Zulip Chat Archive
Stream: new members
Topic: Type Mismatch Error
Finn Mortimore (Oct 11 2025 at 10:48):
I am trying to add an instance that shows CompleteLattice implies ChainCompletePartialOrder, but I am encountering a type mismatch error. Would be grateful if someone could explain how to resolve this and what's going wrong (I am under the assumption it's something to do with the way the PartialOrder instance of CompleteLattice is inferred).
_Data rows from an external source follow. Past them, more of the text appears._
## Li2CeN2 in P-3m1, C substituting for N, 1 in 12
GGA-PBEsol results
unit-cell parameter a: 3.567 Å
c-axis length: 5.418 Å
average bond length at the dopant site (7 nearest neighbors): 2.334 Å
volume change per atom: 0.924 %

## GeI2 in No. 166, Te replacing I (site 2 of 3), 4.17% Te substitution
rev-vdW-DF2 results
unit-cell parameter a: 4.209 Å
c-axis length: 20.80 Å
average bond length at the dopant site (3 nearest neighbors): 2.857 Å
volume change per atom: -1.116 %

## Ba3Mg2Zn in P4/mmm, Ga substituting for Zn, 1 in 4
r²SCAN results
unit-cell parameter a: 4.191 Å
c-axis length: 13.31 Å
average bond length at the dopant site (8 nearest neighbors): 3.530 Å
volume change per atom: -0.008 %

## Fe3ZnC in Pm-3m
r²SCAN results
unit-cell parameter a: 3.818 Å

## alpha-KB3H8, Ga replacing B (4-fold site), 1/12 substitution
HSE results
unit-cell parameter a: 5.280 Å
b: 8.061 Å
c-axis length: 6.162 Å
average bond length at the dopant site (2 nearest neighbors): 1.552 Å
volume change per atom: 6.204 %

## wolframite InTaO4 in P2/c, Sc substituting for In, 1 in 4
HSE results
unit-cell parameter a: 4.834 Å
b: 5.777 Å
c-axis length: 5.155 Å
average bond length at the dopant site (6 nearest neighbors): 2.135 Å
volume change per atom: -0.842 %

## Cu2MgO4 in No. 141
r²SCAN results
unit-cell parameter a: 5.409 Å
c-axis length: 10.76 Å

## AlZnFe2 in No. 123
GGA-PBEsol results
unit-cell parameter a: 3.624 Å
c-axis length: 3.684 Å

## GaPdRh in No. 107
r²SCAN results
unit-cell parameter a: 2.911 Å
c-axis length: 10.00 Å
ρ: 10.94 g cm⁻³
average nearest-neighbor distance ⟨dNN⟩: 2.549 Å
min. internuclear distance: 2.522 Å

## VTi2C3 in No. 139
r²SCAN results
unit-cell parameter a: 3.020 Å
c-axis length: 12.76 Å

## In5NiRh4 in No. 123
r²SCAN results
unit-cell parameter a: 3.153 Å
c-axis length: 16.30 Å
ρ: 10.71 g cm⁻³
average nearest-neighbor distance ⟨dNN⟩: 2.750 Å
min. internuclear distance: 2.709 Å

## Ti2O3 in No. 71
r²SCAN results
unit-cell parameter a: 2.960 Å
b: 3.949 Å
c-axis length: 8.985 Å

All the relevant code is below:
import Mathlib.Order.Preorder.Chain
import Mathlib.Data.Set.Lattice
variable {α : Type*}
@[ext]
structure NonemptyChain (α : Type*) [LE α] where
/-- The underlying set of a nonempty chain -/
carrier : Set α
Nonempty' : carrier.Nonempty
isChain' : IsChain (· ≤ ·) carrier
instance {α : Type*} [LE α] : SetLike (NonemptyChain α) α where
coe := NonemptyChain.carrier
coe_injective' _ _ := NonemptyChain.ext
/-- A chain complete partial order (CCPO) is a nonempty partial order such that every
nonempty chain has a supremum (which we call `cSup`) -/
class ChainCompletePartialOrder (α : Type*) extends PartialOrder α where
/-- The supremum of a nonempty chain -/
cSup : NonemptyChain α → α
/-- `cSup` is an upper bound of the nonempty chain -/
le_cSup (c : NonemptyChain α) (x : α) : x ∈ c.carrier → x ≤ cSup c
/-- `cSup` is a lower bound of the set of upper bounds of the nonempty chain -/
cSup_le (c : NonemptyChain α) (x : α) : (∀ y ∈ c.carrier, y ≤ x) → cSup c ≤ x
variable [ChainCompletePartialOrder α] {x : α} {f : α → α}
instance [CompleteLattice α] : ChainCompletePartialOrder α where
cSup c := sSup c
le_cSup c x hx := le_sSup hx
cSup_le c x h := sSup_le h
Yaël Dillies (Oct 11 2025 at 12:02):
You should remove the [ChainCompletePartialOrder α] from the variable above
Kenny Lau (Oct 11 2025 at 15:19):
Finn Mortimore said:
what's going wrong
what's going wrong is that you have a variable [ChainCompletePartialOrder α] which installs a meaning of ≤ for α, but then you also have instance [CompleteLattice α] : which installs a completely unrelated meaning, and these two are conflicting
Finn Mortimore (Oct 12 2025 at 13:23):
Thank you both!
Last updated: Dec 20 2025 at 21:32 UTC